Issues for Image Database Prototypes

Table 1. Showing the difference between a conventional data and image data
	Conventional Data	Image Data
Type	Dynamic	Static
Variable Size	Similar Size	Variable Size
Size	Small	Large
Number of Devices Required	One	Many
Handling Data	Need to Manipulate Data	Insert/Delete
Interpretation of Data	One	Multiple: depending on application, image analysis, image interpretation algorithm, domain knowledge, and retrieval time
Interactivity	Less	More

Data Models and Meta Image Representation:

Most commercial systems use keywords which are associated with the images to retrieve and search images. It is considered very limited. We want to be able to select images because they are "similar" to some other image. This adds some semantic notions for images.

1. World-only data: media independent, domain specific        Models the relationship between objects.

2. Image-only data: media-specific, domain independent    These are images that are application independent so that many applications can share these images to represent different things. So, these images do not directly correspond to one particular world object. Image-only data includes:

     Uninterpreted raw image: e.g. binary file
     Registration information: e.g. compression method, digitization method, date or capture.
     Interpreted contents: aka meta data: e.g. image features, color, texture. Contents can be classified into three types:
                * structural: spatial and temporal
                * whole image features: encoding of the whole image: color, texture signatures etc...
                * image object features: encoding and identification of regions: e.g. color, shape, texture.
    Transformation relationships: e.g. raster image can be translated into a graph (but not vice versa)

3. Annotation data: media-specific, domain specific These are the relationships that link the world application objects with the images and their features. There are many ways to describe and image and its content. The three major categories of descriptive mechanisms are:

Textual descriptions - use keywords to describe the whole image or specific parts of the image.

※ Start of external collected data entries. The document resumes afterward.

Relaxed crystal structures

Ca2Rh4PtB4 (Fmmm), relaxed in r2SCAN:
{"group": "Fmmm", "cell": {"a": 5.496, "b": 9.764, "c": 11.269}, "sites": [["Ca", "8i", 0, 0, 0.3567], ["Rh", "8e", 0.25, 0.25, 0], ["Rh", "8f", 0.25, 0.25, 0.25], ["Pt", "4a", 0, 0, 0], ["B", "16m", 0, 0.1631, 0.1313]]}

La3Rh4Ge4 (Immm), relaxed in r2SCAN:
{"group": "Immm", "cell": {"a": 4.19, "b": 4.246, "c": 25.354}, "sites": [["La", "2a", 0, 0, 0], ["La", "4j", 0.5, 0, 0.3556], ["Rh", "4i", 0, 0, 0.2498], ["Rh", "4j", 0.5, 0, 0.1006], ["Ge", "4i", 0, 0, 0.4506], ["Ge", "4j", 0.5, 0, 0.1989]]}

PrRhSi2 (Cmcm), relaxed in r2SCAN:
{"group": "Cmcm", "cell": {"a": 4.293, "b": 16.811, "c": 4.184}, "sites": [["Pr", "4c", 0, 0.1056, 0.25], ["Rh", "4c", 0, 0.3194, 0.25], ["Si", "4c", 0, 0.4597, 0.25], ["Si", "4c", 0, 0.7507, 0.25]]}

TbRh2Si2 (I4/mmm), relaxed in r2SCAN:
{"group": "I4/mmm", "cell": {"a": 4.041, "c": 9.962}, "sites": [["Tb", "2a", 0, 0, 0], ["Rh", "4d", 0, 0.5, 0.25], ["Si", "4e", 0, 0, 0.3774]]}

CaRh2Ge2 (I4/mmm), relaxed in r2SCAN:
{"group": "I4/mmm", "cell": {"a": 4.143, "c": 10.41}, "sites": [["Ca", "2a", 0, 0, 0], ["Rh", "4d", 0, 0.5, 0.25], ["Ge", "4e", 0, 0, 0.3733]]}

CeRhGe3 (I4mm), relaxed in r2SCAN:
{"group": "I4mm", "cell": {"a": 4.404, "c": 10.053}, "sites": [["Ce", "2a", 0, 0, 0], ["Rh", "2a", 0, 0, 0.3389], ["Ge", "2a", 0, 0, 0.5771], ["Ge", "4b", 0, 0.5, 0.2358]]}

CeRh6Ge4 (P-6m2), relaxed in r2SCAN:
{"group": "P-6m2", "cell": {"a": 7.161, "c": 3.859}, "sites": [["Ce", "1a", 0, 0, 0], ["Rh", "3j", 0.5329, 0.4671, 0], ["Rh", "3k", 0.1999, 0.8001, 0.5], ["Ge", "1c", "1/3", "2/3", 0], ["Ge", "3k", 0.801, 0.199, 0.5]]}

Ce3Rh4Si4 (Immm), relaxed in r2SCAN:
{"group": "Immm", "cell": {"a": 4.046, "b": 4.165, "c": 24.442}, "sites": [["Ce", "2a", 0, 0, 0], ["Ce", "4j", 0.5, 0, 0.3557], ["Rh", "4i", 0, 0, 0.2499], ["Rh", "4j", 0.5, 0, 0.0995], ["Si", "4i", 0, 0, 0.4516], ["Si", "4j", 0.5, 0, 0.1986]]}
Ru -0.449 8.594 7.066
Ru 2.239 8.577 7.09
Ru 4.946 8.585 7.07
Ru -4.508 10.925 7.08
Ru -1.79 10.941 7.072
Ru 0.901 10.932 7.087
Ru 3.609 10.922 7.091
Ru 6.307 10.922 7.073
Ru 10.356 5.461 9.149
Ru 6.328 7.808 9.146
Ru 7.629 10.088 9.146
Ru 2.255 0.799 9.164
Ru 4.971 0.85 9.213
Ru 7.671 0.791 9.221
Ru 10.384 0.763 9.217
Ru -1.738 3.077 9.214
Ru 9.022 3.107 9.212
Ru 6.332 3.156 9.25
Ru 4.942 5.447 9.163
Ru -0.425 5.451 9.162
Ru 7.732 5.451 9.155
Ru -4.498 7.798 9.229
Ru 0.864 7.8 9.246
Ru 3.543 7.771 9.21
Ru -1.823 7.864 9.151
Ru -3.15 10.131 9.152
Ru 2.239 10.141 9.214
Ru 4.95 10.145 9.209
Ru -0.441 10.153 9.209
Ru -0.423 0.736 9.257
Ru 0.904 3.089 9.262
Ru 3.639 3.136 9.262
Ru 2.227 5.478 9.263
Ru -1.837 6.28 11.106
Ru 6.365 6.256 11.111
Ru -4.511 10.871 11.115
Ru 10.504 3.906 11.222
Ru 4.905 8.463 11.21
Ru -1.867 11.035 11.22
Ru 11.708 1.432 11.306
Ru 9.061 1.496 11.267
Ru 6.438 1.635 11.288
Ru 2.255 3.897 11.256
Ru 7.694 3.998 11.333
Ru 9.05 6.186 11.309
Ru -3.114 8.638 11.311
Ru -0.542 8.567 11.322
Ru 2.131 8.645 11.284
Ru 7.618 8.566 11.299
Ru 3.548 10.923 11.266
Ru 0.936 10.972 11.267
Ru 1.013 1.532 11.382
Ru 3.585 1.658 11.382
Ru -0.343 3.906 11.388
Ru 4.977 3.989 11.356
Ru 0.828 6.218 11.356
Ru 3.548 6.157 11.384
Ru 6.371 10.774 11.384
H -0.225 0.561 12.242
N 2.145 1.407 13.231
N 4.507 5.037 13.222
N 0.145 5.302 13.224
N 8.655 5.3 13.223
N -2.158 8.774 13.228
N 6.998 9.372 13.209
N 11.236 1.282 13.35
N 6.817 1.392 13.324
Si 5.11 1.555 13.333
Si -1.246 2.648 13.344
Si 9.364 3.737 13.312
Si -1.588 5.613 13.283
Si 5.628 6.393 13.281
Si 2.864 7.563 13.329
N 2.163 9.131 13.322
Si 5.28 9.55 13.31
Si -1.149 10.162 13.311
Si -4.034 11.455 13.282
N 11.121 4.012 13.361
N 4.633 7.893 13.354
N -2.243 11.565 13.36
N 2.25 3.915 14.521
N 9.004 0.008 14.562
Si 10.749 0.275 14.634
Si 7.912 1.399 14.631
Si 1.57 2.305 14.618
Si 3.988 4.124 14.619
Si 1.199 5.312 14.618
Si 8.273 6.218 14.639
N -4.516 7.82 14.575
Si -2.761 7.984 14.643
Si 7.988 9.258 14.631
Si 1.596 10.073 14.63
N -0.182 2.52 14.718
N 4.669 2.502 14.726
N 8.919 2.846 14.71
N -2.047 6.407 14.75
N 6.551 6.394 14.745
N 2.265 6.712 14.723
N -0.159 10.226 14.71
N 4.743 10.386 14.709
N -4.518 10.66 14.741
N 4.514 0.01 16.11
N 11.262 1.066 16.123
N 2.018 1.44 16.097
N 6.968 1.431 16.117
Si 5.218 1.631 16.144
Si -1.208 2.479 16.144
Si 9.493 3.72 16.117
N 11.261 3.901 16.109
N 4.507 4.949 16.098
N 0.224 5.348 16.097
N 8.78 5.34 16.09
Si -1.538 5.517 16.144
Si 5.533 6.392 16.144
Si 2.741 7.623 16.143
N 4.497 7.827 16.109
N -2.253 8.856 16.094
N 2.039 9.237 16.116
N 6.98 9.258 16.084
Si 5.221 9.449 16.116
Si -1.206 10.282 16.119
Si -4.008 11.54 16.143
N 9.011 0.006 17.534
Si 10.768 0.2 17.543
Si 7.965 1.432 17.54
Si 1.536 2.294 17.539
N 2.251 3.91 17.521
Si 4.008 4.1 17.538
Si 1.209 5.337 17.538
Si 8.293 6.199 17.529
N -4.511 7.814 17.518
Si -2.753 8 17.53
Si 7.97 9.244 17.524
Si 1.54 10.098 17.54
N -0.222 2.466 17.582
N 4.737 2.49 17.583
N 8.992 2.874 17.554
N -2.018 6.388 17.579
N 6.53 6.369 17.577
N 2.237 6.773 17.58
N -0.223 10.267 17.555
N 4.742 10.3 17.556
N -4.523 10.686 17.575
N 4.502 0.007 19.028
N 11.285 1.04 18.985
N 2.015 1.427 18.982
N 6.979 1.456 18.982
Si 5.218 1.625 19.027
Si -1.21 2.48 19.028
Si 9.51 3.72 18.989
N -2.253 3.909 19.028
N 4.518 4.944 18.983
N 8.774 5.33 18.966
N 0.221 5.354 18.982
Si -1.54 5.524 19.022
Si 5.546 6.383 19.023
Si 2.745 7.619 19.026
N 4.504 7.808 19.029
N -2.242 8.846 18.969
N 2.011 9.228 18.981
N 6.982 9.258 18.965
Si 5.219 9.425 18.989
Si -1.215 10.289 18.99
Si -4.014 11.527 19.021
N 9.012 0.003 20.44
Si 10.775 0.183 20.409
Si 7.975 1.439 20.408
Si 1.538 2.288 20.419
N 9.017 2.869 20.419
N 2.252 3.906 20.441
Si 4.01 4.097 20.418
Si 1.208 5.334 20.418
Si 8.296 6.197 20.398
N -4.509 7.81 20.417
Si -2.754 7.995 20.397
Si 7.974 9.237 20.395
Si 1.527 10.096 20.409
N -0.232 10.283 20.42
N 4.732 10.276 20.42
N -0.217 2.465 20.471
N 4.734 2.488 20.471
N -2.031 6.384 20.467
N 6.539 6.376 20.466
N 2.239 6.765 20.47
N -4.514 10.669 20.465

Semantic descriptions - use higher level semantic representations (sementic networks or object models)

Content based - uses the actual content or the high-level representations of the content to classify the image objects.

Searching, Retrieval, and Browsing of Images and Image Objects

We need to address query issues. They are expressivity, formulation, optimization, presentation of results, and reformulation. Image should be retrievable by:

data type: e.g. "retrieve all jpeg files"
structure: e.g. "retrieve all the documents with an image."
association: e.g. "retrieve all the articles that are linked to XML in this document"
browsing:
content: e.g. "retrieve images which look like X" or "retrieve images containing a car"

Expressivity:

Exact feature match, only possible with user-generated textual descriptions. use keywords or some sort of picture description language.

Inexact feature match, need to be able to do feature extraction. it can use semantic description.

Structural match, requires spatial and temporal reasoning on visual information

Formulation and Presentation:

Expression of similarity distance. We have to define what is similar and rank the images based this measure.

Weightings and preferences. How to put a weight on a particular type of images in the query. e.g. "retrieve all the images of Babe Ruth [priority 1] and people [priority 3]"

Compositional queries. e.g. "Retrieve all the sequences that contain X"

Optimization:

Image transformation will require a lot of time, say during similarity matching. Optimizations will help speed up the process.

Reformulation:

Ranking result. Based on similarity distance or user defined

Statistical queries. Queries such as "how many images of X?" should return the number of such images.

Presentation of results. Results may require syncronization (movie).